The Bible created and divided the world. This course explores that deep history by examining how the Bible itself was shaped: when, how, and by whom it was written; how it recorded and reworked history; how it responded to and changed politics and culture; how it gave birth to the way we read everything today. No experience with literature or the Bible is necessary. Short exercises will show how to read translations closely, and how to work with the original Hebrew and Greek versions.
A survey of Modern Irish Poetry based on the holdings of the Rare Books and Special Collections in Firestone Library. There will be readings form Carson, Heaney, Kavanagh, Kinsella, Longley, MacNeice, McGuckian, Mahon, Montague, Morrissey, Ni Chuilleanain, Ni Dhomhnaill, Sexton, and Yeats among others. Each student will make one 20 minute presentation in the course of the semester.

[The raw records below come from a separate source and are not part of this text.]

First-principles data

formula; space group; case; theory; remark; result; measured
kesterite Cu2ZnSnSe4; I-4; +1% biaxial strain in the (001) plane; r²SCAN; without LO-TO splitting; top zone-centre optical mode 222 1/cm; unstrained Cu2ZnSnSe4 (I-4): highest zone-centre phonon = 236 cm⁻¹ (powder, Raman)
Ga3Al2BAs6; P3m1; -0.8% biaxial strain in the (0001) plane; GFN1-xTB (tight binding); -; "strain-induced change in total energy 1.229 meV/atom; average of the two in-plane principal stresses (tension taken as positive) -1.170 GPa"; -
Zn5STe4; R3m, No. 160; -; HSE; -; calculated E_gap 1.4 eV; -
two-layer pseudowollastonite (CaSiO3); -; biaxially strained by +1% in the (001) plane; GW (G₀W₀@r²SCAN); -; calculated lowest direct bandgap 7.449 eV; -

1. cadmium chloride (CdCl2) [R-3m, no. 166], 2D form, 4-layer: HSE06@PBE electron affinity 4.04 eV
2. Zn2HgCdSe4 [Pmm2, no. 25]: PBE volume 26.7 Å³/atom
3. TiSc2SiO7 [Cm, no. 8]: PBE (remark: doubtful: it includes the strain energy of another functional's geometry) energy of mixing from Sc2Si2O7 and Sc2Ti2O7 in the C2/m structure 6.177 meV/atom
4. ZnHgSeTe [R3m, no. 160]: LDA (remark: doubtful) density of states within about 0.2 eV of the Fermi level 0.035 states/eV per atom
5. rock-salt AgCl [Fm-3m]: r²SCAN volume 21.3 Å³/atom; vs measured: volume = 21.33 Å³/atom (diffraction)
6. WVS4 [C2/m]: PBE+D3(BJ) formation energy -0.97 eV/atom
7. B2 rubidium iodide, (110) face, 15.4 Å thick film: PBE+D4 (remark: doubtful: it includes the strain energy of another functional's geometry) surface energy 0.18 J/m2
8. WTaS2Se2 [P3m1, no. 156], substitutional bromine on the selenium site (BrSe) (next to 3 W), 1 out of 8: LDA (remark: doubtful: the cells may differ in a second way, such as a distortion that only some of them made, so their differences needn't come from the stated change) density of states within about 0.4 eV of the Fermi level 0.415 states/eV per atom
9. IrLaGe3 [I4mm, no. 107], (100) face, 11.2 Å thick film: PBE surface energy 0.94 J/m2
10. Al5Co4Nb2Ti [Pm, no. 6]: PBEsol volume 13.5 Å³/atom
11. Pb2SeTe [R-3m, no. 166], (11-20) face, 4.5 Å thick film: HSEsol electron affinity 3.43 eV
12. AuAsTe2 [P3m1]: PBEsol lattice constant a 4.678 Å, lattice constant c 6.444 Å, density 7.165 g/cm³, mean distance to the nearest neighbour 2.662 Å, shortest distance between two atoms 2.631 Å
13. CoMnB2 [Pmn2_1, no. 31], (100) face, 6.0 Å thick film: PBEsol mean distance to the nearest neighbour 1.920 Å, distance between the film's outermost nuclei 4.601 Å, shortest distance between two atoms 1.772 Å
14. GaIn2P2As [Imm2, no. 44]: r²SCAN lattice constant a 4.116 Å, lattice constant b 12.31 Å, lattice constant c 5.838 Å, density 4.898 g/cm³, mean distance to the nearest neighbour 2.444 Å, shortest distance between two atoms 2.363 Å
15. W2CO [P3m1, no. 156], (11-20) face, 8.8 Å thick film: PBEsol mean distance to the nearest neighbour 2.006 Å, distance between the film's outermost nuclei 7.574 Å, shortest distance between two atoms 1.961 Å
16. rutile GeO2 [P42/mnm], (101) surface, 9.7 Å film: PBE+D3(BJ) ionization energy 7.15 eV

DFT results

formula & symmetry & system & method & remark & surface energy [J/m²] \\
\hline
Ta₂Sr₅O₁₀(011) surface & P2₁, No. 4 & - & r2SCAN & perhaps lowered by a distortion & 0.99 \\
α-trizinc divanadate(110) surface & - & - & r²SCAN+rVV10 & - & 0.99 \\
Ti₂PbO₆(110) surface & C2/m, No. 12 & - & r2SCAN & - & 0.88 \\
Lu₄Ra₃O₉(011̄5) surface & R3̄, No. 148 & - & r2SCAN & - & 1.17 \\
Tl3ScSe3 & P21/m & (001) surface & r²SCAN+rVV10 & - & 0.20 \\
CdBeGe₂Sb₄(121) surface & I4̄, No. 82 & - & r2SCAN & - & 0.55 \\
columbite-type nickel(II) metavanadate(011) surface & - & - & r²SCAN+U & - & 0.83 \\
Hf2NbAl & P4/mmm & (102) surface & r2SCAN & - & 2.04 \\
L12 Tl₃Yb(211) surface & - & - & r2SCAN & - & 0.61 \\
Sb₃Te₂S₂(310) surface & C2/m, No. 12 & - & r²SCAN+rVV10 & - & 0.22 \\
CaNdAlO4 & Cmcm & (010) surface & r²SCAN+rVV10 & - & 1.35 \\
Cr₂AgTe₄(210) surface & Fd3̄m, No. 227 & - & r2SCAN & - & 0.56 \\
Sn₂Ba₃N₂(301̄) surface & P2₁/m, No. 11 & - & r2SCAN & - & 0.53 \\
Mn₅Ge₃(0001) surface & P6₃/mcm, No. 193 & - & r2SCAN & - & 1.11 \\
Tc₄PrSi₂(010) surface & Cmmm, No. 65 & - & r2SCAN & - & 1.58 \\
Ce3Sn5 & Cmcm & (110) surface & r2SCAN & - & 0.78 \\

Simulation summary

Q: What does r2SCAN give for Hf3C2O (C2/m, #12)?
A: The calculated density is 12.94 g cm⁻³, the E_hull (compound itself excluded from the hull) is 46 meV atom⁻¹, the atomisation energy per atom is 7.86 eV per atom and the density of states at the Fermi energy is 0.24 per eV per atom.

Q: What does HSE06 give for Bi4MnFe3O12 (P1)?
A: The computed band-gap energy is 2.83 eV.

Q: What does r²SCAN+rVV10 give for InAsTe3 (R3m, #160)?
A: The calculated density is 6.40 g cm⁻³, the E_hull (compound itself excluded from the hull) is 41 meV atom⁻¹ and the atomisation energy per atom is 2.82 eV per atom.

Task: estimate the r2SCAN result for Pb (Fm-3m).
Answer: magnetic moment 0.00 Bohr magnetons per atom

Between the opening of the first purpose-built London public theater in 1576 and the beginning of the English Civil War in 1642, a host of playwrights -often in collaboration- wrote for different theatrical companies and spaces, for diverse audiences, and in distinct styles and genres. To understand this period requires immersion in its performance culture as well as exposure to a wide variety of plays. This course introduces students to the early modern theatrical world, from playing companies and playhouses to actors and rehearsals through works by Marlowe, Jonson, Middleton, Webster, Cary, Beaumont, and Fletcher, among others.

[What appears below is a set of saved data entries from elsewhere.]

Calculated properties

C12H10Cl2ZnN2O4 (P-1) was studied in GW (G0W0@r2SCAN), where its calculated smallest valence-to-conduction band gap at the same k-point equals 5.557 eV.
Cr2PdS6 (P-31m) (2 GPa) was studied in PBEsol, where its atomic volume equals 15.8 Å³/atom.
Within optB86b-vdW, Na2MgH4 (I4/mmm) is found to have a ΔHf of -0.26 eV per atom.
PtCu2Al (P4/mmm) was studied in EAM (force field) (remark: doubtful: it relaxed to a cell whose proportions differ from the given one's by over 8%), where its second-order elastic constant C44 equals 62.22 GPa, its ν_VRH equals 0.369, its aggregate compressional wave velocity VP equals 3.982 km/s, its polycrystalline transverse sound velocity equals 1.814 km/s and its θD^el equals 257.8 K.
Hf2Zr2S7Se (P3m1) (+1% uniaxial strain along [0001]) was studied in mTASK, where its effective mass of electrons equals 0.71 m0.
Within LDA, CrPt6Cu (Fm-3m) (2 GPa) is found to have a D(E) averaged from about 0.2 eV below to about 0.2 eV above EF of 1.098 states/eV per atom, a spin polarization near the Fermi level of 21.92 % and a maximum atom-resolved spin moment of 2.411 μB.
Experiment gives unstrained CdAs2 (I4122) a hole mass of 0.346 m_e (in the basal plane, cyclotron resonance). Within r2SCAN, cadmium diarsenide (I4122) (under biaxial strain of +0.8% in the (100) plane) (remark: doubtful) is found to have a direction-averaged hole mass mh (harmonic mean) of 0.208 m0.
Within HSE06, Ba2Au2Zn (C2/m) (under biaxial strain of -0.8% in the (001) plane) is found to have an atomic volume of 31.0 Å³/atom.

First-principles data

According to r²SCAN+rVV10, C7H6N2O5 in Cc, No. 9 has a distance to the next valence band of 0.00 eV.

According to r²SCAN+rVV10, LiBaBi in P63/mmc has a distance to the next valence band of 0.00 eV.

According to r²SCAN, Sn3GeO5 in P2_1, No. 4 has a distance to the next valence band of 0.66 eV.

According to r²SCAN+rVV10, PbBi2Te2Se2 in R-3m, No. 166 has a distance to the next valence band of 0.79 eV.

At the r²SCAN+rVV10 level, Sr5Al2As6 in Pbam, No. 55 shows a distance to the next valence band of 0.00 eV.

According to r²SCAN, Li2HgSnF8 in Cmmm has a distance to the next valence band of 0.99 eV.

At the r²SCAN+rVV10 level, TlAtBr2 in R-3m, No. 166 shows a distance to the next valence band of 0.00 eV.

At the r²SCAN+rVV10 level, (C4H6O4)(CH4N2S)2 in P-1 shows a distance to the next valence band of 0.02 eV.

First-principles data

PBEsol gives Ga2InScO6 (space group R3) (+2.4% biaxial strain in (0001), no Poisson relaxation) an average of the two in-plane principal stresses (tension taken as positive) of 10.39 GPa.

r²SCAN predicts that titanium monoarsenide (space group P63/mmc) has a net spin moment of 0.25 μB/atom.

PBE+D3(BJ) predicts that BiSbS3 (space group R3m) has an arithmetic mean of the Voigt and Reuss shear moduli of 24.57 GPa, a Young's modulus (Voigt–Reuss–Hill average) of 60.55 GPa, a c11 of 97.31 GPa, a c12 of 27.50 GPa and a c13 of 20.86 GPa.

r²SCAN predicts that VCl (space group Fm-3m) (remark: not the ground state) has a DOS within ~0.2 eV of E_F of 0.843 states/eV per atom, an average v_F of 3.927 10⁵ m/s, a spin polarisation in the vicinity of the Fermi level of 78.07 %, a c12 of 22.72 GPa, a c44 of -0.10 GPa and a largest single-site spin moment (m_max) of 3.207 Bohr magnetons.

PBEsol predicts that Zn2Co3Fe3C2 (space group P4mm) has a net spin moment of 0.52 μB/atom.

SevenNet-0 (machine-learned potential) gives NbZr2O6 (space group P-3m1) (remark: without LO-TO splitting) a highest optical phonon frequency at Γ of 467 cm⁻¹.

PBEsol gives HfAl2CaO6 (space group Imm2) (under uniaxial strain of -1.2% in the [100] direction) a V/N of 9.8 Å³/atom.

PBEsol gives HfLi8O6 (space group R-3) (biaxial ε_∥ = -1.5%, (0001) plane) a strain perpendicular to the (0001) plane of 0.915 %.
First-principles data

| compound | space group | theory | result |
|---|---|---|---|
| intermetallic Sr4GaSn3 | Pmm2, orthorhombic | DFT (r2SCAN) | states at Fermi level with spin-orbit coupling 0.27 per eV per atom |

This course is on the challenges of thinking and writing about refugees from Africa and the Middle East to Europe in the 21st Century. The course will range across genres and platforms - journalism, fiction, and non-fiction creative writing. A central concern are the ethical, theoretical, and aesthetic problems presented by the condition of stateless. Why is the refugee story the most compelling contemporary story? How do we write about people who have been deprived of the security of geography, history, and rights? And how can people who are defined by placelessness and invisibility be made visible without compromising their humanity?
From the spirits and banshees of oral legends to Bram Stoker's Dracula, from the classic works of Yeats, Synge and Beckett to Garth Ennis's Preacher comics and Anne Rice's Vampire novels, Irish culture has been haunted by the Otherworld. Why has the Irish Gothic had such a long ghostly afterlife on page and stage? Can we learn something about modernist works like those of Yeats and Beckett by seeing them through the perspective of popular fictions of the supernatural?
This course is a performance lab that examines speech as an aspect of fine art through the exploration of the literary canons of iconic American writer Toni Morrison and English playwright and poet William Shakespeare. Research assignments will explore writings found in the Princeton University Toni Morrison archive and Princeton University's copy of Shakespeare's first folio.
What happens when there is a dead body on stage? Why do corpses star in so many movies? Reverence for the dead is one of the markers of humanity, bound up with the development of societies and cultures. But we also play with dead bodies, spinning stories around them that can be austere or grotesque, tragic or farcical, haunting or hilarious. Dramas and films use dead bodies to explore fear, sex, greed, guilt, innocence and grief. In this course, we contemplate corpses from Antigone to Alfred Hitchcock and from Shakespeare's tragedies to Stand By Me and Weekend at Bernie's and bring the dead to life.